Sister Roseann’s community currently has three members, and she said she is hopeful about future growth. Comparing her community to the New York-based Sisters of Life, which has seen large numbers of women join in recent years, Sister Roseann said that vocations to the religious life do not come in numbers from a chronically morally broken society.
“We’re not going to get vocations from contracepting families. If all their married life, Catholic families have been contracepting, there has been this barrier between God and themselves at the very heart of the relationship, at the very heart of their marriage, of the sacramental bringing together.”
“Vocation is nine times out of ten from the Church in the home, from people who are nurtured in the faith,” she said. “And if you have never in your married life been generous with God, then you’re not going to want to give your child up, one of your 1.2 children, to religious life.”
She added, “It is a real problem because however difficult the issue of abortion is, once you start to talk about not just the contraceptive mentality, but the reality of contraception and what it’s doing to our society, I think that’s a very real problem with vocations.”
She laid the responsibility for the lack of knowledge about the faith at the feet of the Catholic Church’s authorities, who have allowed Catholic education to become “woefully inadequate for the last 40 years,” which has caused a “massive melt-down in the teaching of the faith.”
“A lot of people simply don’t know that the Church is against contraception, or if they do, they accept it on the grounds of ‘individual conscience’. They forget the whole part about how you have to inform your conscience in light of the Church’s teaching. And not inform your conscience in the light of Oprah.”
The Sisters of the Gospel of Life have focused on contraception as well as abortion because, “people are getting damaged.” The youngest pregnant girl the sisters ever dealt with at the Glasgow centre was 12 years old. “It’s just ridiculous that a twelve year-old girl is getting pregnant.”
“The problem is not that she’s having a baby; the problem is that a 12 year old is having sex.”

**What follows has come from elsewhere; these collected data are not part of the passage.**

Simulation summary

arsenopyrite (iron arsenic sulfide) (under biaxial strain of -4.5% in the (100) plane) was studied in LDA (remark: doubtful), where its electron band mass equals 2.11 m_e.

Within PBEsol, Ga3Al4P2As5 [Cm] (-1% biaxial strain in the (010) plane) is found to have an electron band mass of 0.33 m_e.

GaAlAs2 [P3m1] (at 1 GPa) was studied in PBE+D4, where its electron band mass equals 0.06 m_e.

Within LDA, beta-silicon nitride [P6₃/m] is found to have an electron band mass of 0.49 m_e. When Si3N4 (amorphous) is measured, the electron mass is 0.5 m_e (film, approximate value).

Calculated properties

Ge₅Si₄C(112̄0) surface (No. 160), 3.8-Å-thick slab by LDA -> ionization potential (IP) 4.78 eV
potassium cadmium oxide (K₂CdO₂) (No. 60), (010) surface, 6.1-Å-thick slab by GGA-PBEsol (remark: doubtful: the cells may differ in a second way, such as a distortion that only some of them made, so their differences needn't come from the stated change) -> ionization potential (IP) 2.59 eV
aluminum niobate(001) surface (No. 13), 4.9-Å-thick slab by LDA -> ionization potential (IP) 7.11 eV
ScTlGeBr₆(112̄0) surface (No. 149), 7.0-Å-thick slab by r²SCAN -> ionization potential (IP) 6.96 eV
Sr₃SiCl₂(100) surface (No. 71), 12.2-Å-thick slab by r²SCAN -> ionization potential (IP) 2.33 eV
calcium yttrium selenide (CaY₂Se₄) (No. 74), (110) surface, 8.7-Å-thick slab by HSE -> ionization potential (IP) 5.72 eV
Cd2Hg2ZnSe5 (I-4m2), (100) surface, 8.5 Å film by HSE -> ionization potential (IP) 5.95 eV
sodium tin selenide (Na₄SnSe₄) (No. 114), (001) surface, 7.3-Å-thick slab by GGA-PBEsol -> ionization potential (IP) 5.66 eV
Li5CuO4, (100) film, about 10 Å thick (on the ordered crystal's own axes), with K for the outermost Li by rev-vdW-DF2 -> ionization potential (IP) 1.81 eV
ZrSn₂S₂Se₄, 2D form by SCAN+rVV10 (remark: doubtful) -> ionization potential (IP) 6.37 eV
germanium dioxide(100) surface (No. 62), 9.7-Å-thick slab by PBEsol+D3 -> ionization potential (IP) 6.86 eV
VSe2 (P-6m2), sheet, 1 layer by rVV10 -> ionization potential (IP) 5.69 eV
InGa₃P₃As(112̄0) surface (No. 160), 5.9-Å-thick slab by HSE -> ionization potential (IP) 5.70 eV
UB2O6, neutral O vacancy (next to 1 U) in a sheet, 27-atom cell by r²SCAN (remark: doubtful) -> ionization potential (IP) 5.66 eV
TlO3Cl (R3m), (11-20) surface, 11.9 Å film by r²SCAN -> ionization potential (IP) 7.07 eV
tin zinc oxide (Sn₂ZnO₃) (No. 59), 2D form, 1 monolayer by SOGGA -> ionization potential (IP) 5.22 eV
CsTlTe (P3m1), (11-20) surface, 9.9 Å film by r2SCAN+SOC -> ionization potential (IP) 3.71 eV
AsSeCl (No. 12), 2D form, 3L by LDA -> ionization potential (IP) 6.13 eV
SbGaS₂Te(010) surface (No. 9), 9.3-Å-thick slab by GGA-PBEsol -> ionization potential (IP) 5.45 eV
silver mercury aluminum sulfide (AgHg₂AlS₄) (No. 121), (100) surface, 14.4-Å-thick slab by HISS -> ionization potential (IP) 7.40 eV
potassium ruthenium oxide (KRuO₃) (No. 166), (101̄1) surface, 8.9-Å-thick slab by HSE -> ionization potential (IP) 3.49 eV
AuHS (No. 39), 2D form, 1 monolayer by rVV10 -> ionization potential (IP) 4.77 eV
WSTe, 2D form by HISS -> ionization potential (IP) 5.45 eV
scandium(III) selenide(010) surface (No. 11), 3.8-Å-thick slab by HSE -> ionization potential (IP) 6.66 eV
Nb3TeCl7, neutral Cl vacancy (site 2 of 3) in a sheet, 33-atom cell by HSE (remark: doubtful: differences from other cells or methods may come from unequal k-meshes, smearings or other settings) -> ionization potential (IP) 4.92 eV
K₅HBr₄(001) surface (No. 139), 16.0-Å-thick slab by r²SCAN -> ionization potential (IP) 4.58 eV
SrSbAsO₆(112̄0) surface (No. 149), 7.7-Å-thick slab by GGA-PBEsol -> ionization potential (IP) 7.14 eV
mercury magnesium telluride (HgMgTe₂) (No. 160), (112̄0) surface, 4.6-Å-thick slab by HSE06@PBE -> ionization potential (IP) 5.91 eV
Cu2GeSe2Te (Imm2), (100) surface, 8.1 Å film by r²SCAN -> ionization potential (IP) 4.97 eV
CaAuBi (F-43m), (110) surface, 4.8 Å film by r2SCAN+SOC -> ionization potential (IP) 3.36 eV
MgCu₂SiS₂Se₂(110) surface (No. 42), 13.8-Å-thick slab by N12-SX -> ionization potential (IP) 6.08 eV
Na2CdSiSe4 (I-42m), (100) surface, 11.2 Å film by r²SCAN -> ionization potential (IP) 6.14 eV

Sr. Roseann is hopeful about the future, however. Catholics and other pro-life people around Britain, she said, look to the Cardinal Winning Initiative for the leadership that is lacking from the Church’s hierarchy. “People love being part of the pro-life initiative. We get a lot of support from people.
“When people come they’re always amazed at how happy and friendly and joyful it is. And that is telling of itself, that people come and are amazed that a pro-life thing is happy. I think, well, how can it be anything else?”
“All you can do is fight back. All you can do is do what you think God is calling you to do. You just do your best, day in and day out. We’re not in charge of anything. God is in charge.”